The next development in boatbuilding was the use of drawings and the builders' half-model. Using drawings to delineate the shape of the hull apparently evolved slowly, but records are obscure. Similarly, little is known of the evolution of the half-model, but it appears to have developed along with the use of drawings. It is known that the use of such plans was common in 16th-century England, during the reign of Queen Elizabeth I, and Mediterranean builders probably employed crude drawings at least as early as the beginning of the 15th century. According to some authorities, the ancient Greeks and Romans also used drawings in shipbuilding and boatbuilding.

By the middle of the 17th century the art of designing boats by drawing plans was known throughout Europe. The sections were formed by compound curves made with the compass; the longitudinal curves were arbitrarily made according to the same principles that had governed the use of battens. The designers employed shifting molds based on the midsection form, so that one set of frame molds could be used by shifting butts to form all the frames; this system became known as whole molding. The boat design was drawn to reduced scale, and then, in a process known as lofting, a full-size drawing of the ship or boat was made. By 1800 drawing up the plans for ships and boats was fully developed, as was the lofting process.

The use of the half-model in lieu of the reduced-scale drawing appears to have originated in Europe at an early date; by the early 18th century carving a model from a solid block of wood was a popular method of design in commercial boatyards and shipyards. The shape of the model was determined by the judgment and art of its maker. The sections needed to form the mold frames controlling the hull shape of the boat were obtained by sawing the model at the desired transverse mold stations and scaling off these sections by drawing ordinates.

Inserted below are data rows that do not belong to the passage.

Simulation summary

the reaction Ta(HN(CH3)2)(N(CH3)2)4N* → Ta(N(CH3)2)4N* + HN(CH3)2* on N-terminated ε-TaN(10-11) by harmonic transition-state theory on r2SCAN+rVV10//rev-vdW-DF2 (remark: the same calculation in rev-vdW-DF2 missed its lab check on barriers) -> log10 of the forward rate constant in s⁻¹ (200 °C) 10.2, log10 of the forward rate constant in s⁻¹ (300 °C) 10.5, log10 of the forward rate constant in s⁻¹ (400 °C) 10.7, log10 of the backward rate constant in s⁻¹ (300 °C, per site at unit coverages) -16.4
CH₃C(CH₃)N(a) → CH₃CN(a) + CH₃(a), TiN(100), N/Ti termination by harmonic transition-state theory on optB88-vdW//rev-vdW-DF2 (remark: the same calculation in rev-vdW-DF2 missed its lab check on barriers) -> log10 of the forward rate constant in s⁻¹ (200 °C) -1.8, log10 of the forward rate constant in s⁻¹ (300 °C) 0.8, log10 of the forward rate constant in s⁻¹ (400 °C) 2.6, log10 of the backward rate constant in s⁻¹ (300 °C, per site at unit coverages) 5.0
Al(CH₃)ClI* → AlClI* + CH₃* on the Al-terminated γ-TiAl (110) surface by harmonic transition-state theory on RPBE//rev-vdW-DF2 -> log10 of the forward rate constant in s⁻¹ (200 °C) 8.5, log10 of the forward rate constant in s⁻¹ (300 °C) 9.1, log10 of the forward rate constant in s⁻¹ (400 °C) 9.6, log10 of the backward rate constant in s⁻¹ (300 °C, per site at unit coverages) 9.7, log10 of the reaction probability per collision from the gas (300 °C) -0.6
AlH₃(ads) → AlH₂(ads) + H(ads) on the Rh(111) surface by harmonic transition-state theory on rev-vdW-DF2 (remark: this method missed its lab check on barriers) -> log10 of the forward rate constant in s⁻¹ (200 °C) 13.0, log10 of the forward rate constant in s⁻¹ (300 °C) 13.1, log10 of the forward rate constant in s⁻¹ (400 °C) 13.1, log10 of the reaction probability per collision from the gas (300 °C) 0.0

r²SCAN run on La2FeSi3 in Fmmm, orthorhombic finished: stiffness coefficient c44 = 59.6 GPa, stiffness coefficient c55 = 74.4 GPa, stiffness coefficient c66 = 58.1 GPa
r²SCAN run on Rh2AgSn4 in R-3m, rhombohedral finished: stiffness coefficient c11 = 132 GPa, stiffness coefficient c12 = 82.9 GPa, stiffness coefficient c13 = 67.5 GPa, stiffness coefficient c33 = 177 GPa, stiffness coefficient c44 = 36.5 GPa, stiffness coefficient c14 = -3.9 GPa
r²SCAN run on Ru3B in Cmcm, orthorhombic finished: stiffness coefficient c11 = 558 GPa, stiffness coefficient c12 = 212 GPa, stiffness coefficient c13 = 193 GPa, stiffness coefficient c22 = 545 GPa, stiffness coefficient c23 = 257 GPa, stiffness coefficient c33 = 494 GPa
r²SCAN run on La2Ir4SnAs3 in P-4m2 finished: stiffness coefficient c11 = 204 GPa, stiffness coefficient c12 = 118 GPa, stiffness coefficient c13 = 138 GPa, stiffness coefficient c33 = 217 GPa, stiffness coefficient c44 = 65.9 GPa, stiffness coefficient c66 = 70.9 GPa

- Rh5Ge2Si (Pbam), (100) surface, 8.1 Å film: rev-vdW-DF2 workfunction 4.7 eV
- HfPd5In4(101) surface (P4/mmm), 9.7 Å film: vdW-DF3-opt1 workfunction 4.7 eV
- Fe2Ir5Ni2, (001)-oriented slab, about 11 Å thick (on the ordered crystal's own axes), with Cu for the outermost Fe: vdW-DF-C09 workfunction 5.1 eV
- La2Y3(11-20) surface (R-3m), 3.6 Å film: r2SCAN meta-GGA (remark: doubtful: the cells may differ in a second way, such as a distortion that only some of them made, so their differences needn't come from the stated change) workfunction 2.7 eV
- Pd2Sn(10-10) surface (P-62m), 6.4 Å film: BEEF-vdW workfunction 4.7 eV
- In3SbTe2 (indium antimony telluride) (P-3m1), (10-10) surface plane, 14.9 Å film: DFT (PBEsol) workfunction 4.4 eV
- Ti2CSb(11-20) surface (R-3m), 6.4 Å film: HISS workfunction 3.8 eV
- Ta2NbGa2 (P4/mbm), (100) surface, 10.3 Å film: HSE06 hybrid DFT workfunction 4.3 eV
- CeRh2Sn2 (P4/nmm), (100) surface, 8.8 Å film: DFT (PBEsol) workfunction 4.2 eV
- Sc2Zn2Sn(100) surface (P4/mbm), 13.6 Å film: r2SCAN+SOC workfunction 3.5 eV
- PtNi3Al6(11-20) surface (P3m1), 6.1 Å film: r2SCAN meta-GGA workfunction 4.8 eV
- V9W(010) surface (P21/m), 8.4 Å film: r2SCAN+SOC workfunction 4.9 eV
- Ti5TaCo6(010) surface (Cmmm), 6.3 Å film: DFT (PBEsol) workfunction 4.2 eV
- Si4C(11-20) surface (R-3m), 3.5 Å film: DFT (PBEsol) (remark: doubtful) workfunction 4.7 eV
- CoIn8(10-10) surface (P-62m), 13.5 Å film: HISS workfunction 4.1 eV
- IrCo7Ni2(100) surface (C2/m), 6.2 Å film: r2SCAN meta-GGA workfunction 4.5 eV
- Pd8Au(100) surface (I4/mmm), 4.1 Å film: WC workfunction 4.5 eV
- Ca2AlSi(010) surface (Amm2), 11.1 Å film: HSE06 hybrid DFT (remark: doubtful: the smearing may have much effect on the result) workfunction 3.4 eV
- Pd6Sb2P(10-10) surface (P-62m), 12.0 Å film: HSEsol workfunction 4.7 eV
- W2IrRh (P4/mmm), (110) surface, 5.8 Å film: HSE06 hybrid DFT workfunction 4.6 eV
- SrRhZn, (100)-oriented slab, about 9 Å thick (on the ordered crystal's own axes), with Ru for the outermost Rh: HSE12s (remark: doubtful) workfunction 2.2 eV
- BaPtZnIn(11-20) surface (R3m), 6.7 Å film: HISS+SOC workfunction 2.9 eV
- Y4CoAg(010) surface (C2/c), 12.1 Å film: HISS workfunction 3.2 eV
- CoPt2Pd (R-3m), (11-20) surface, 6.8 Å film: HSE06 hybrid DFT workfunction 4.7 eV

II. Lift Models and Lofting

By the middle of the 18th century, builders had developed another type of model, consisting of a blackboard cut to the shape of the hull profile, with the sections formed of thin plank secured at the desired mold stations. The sections were made fair, or capable of being planked smoothly, by battens at suitable locations. Finally, about 1795, the so-called lift model was developed, made of boards of equal thickness pegged together and shaped to the desired hull form. The shape of the mold frames was obtained by taking the model apart and tracing the shape of the lifts, or planks, in their proper relation to one another. By drawing lines across these shapes at frame stations, the transverse widths at the ordinates formed by the lift thicknesses could be determined. The lift model is still in use in many boatyards and remains practical for small craft.

Lofting consists of drawing the full-size shape of the hull on a suitable platform or floor. The required drawing shows the mold sections, or transverse forms, usually five to seven in number. These sections usually are tested by drawing in some longitudinal curves, such as the sheer, and a few waterlines or level lines duplicating the so-called lift lines of a half-model. In addition, buttock and bow lines, longitudinal vertical sections parallel to the centerline of the hull, may be used. Diagonals, representing the batten curves over the molds, may be drawn in. In making the longitudinal drawing, the profile of the hull usually is drawn full size. Lofting is an important operation in boatbuilding, for it is the only way a design may be reproduced accurately or repeatedly. In the more advanced boatshops the structural details also are drawn full size, the lofting being done in minute detail.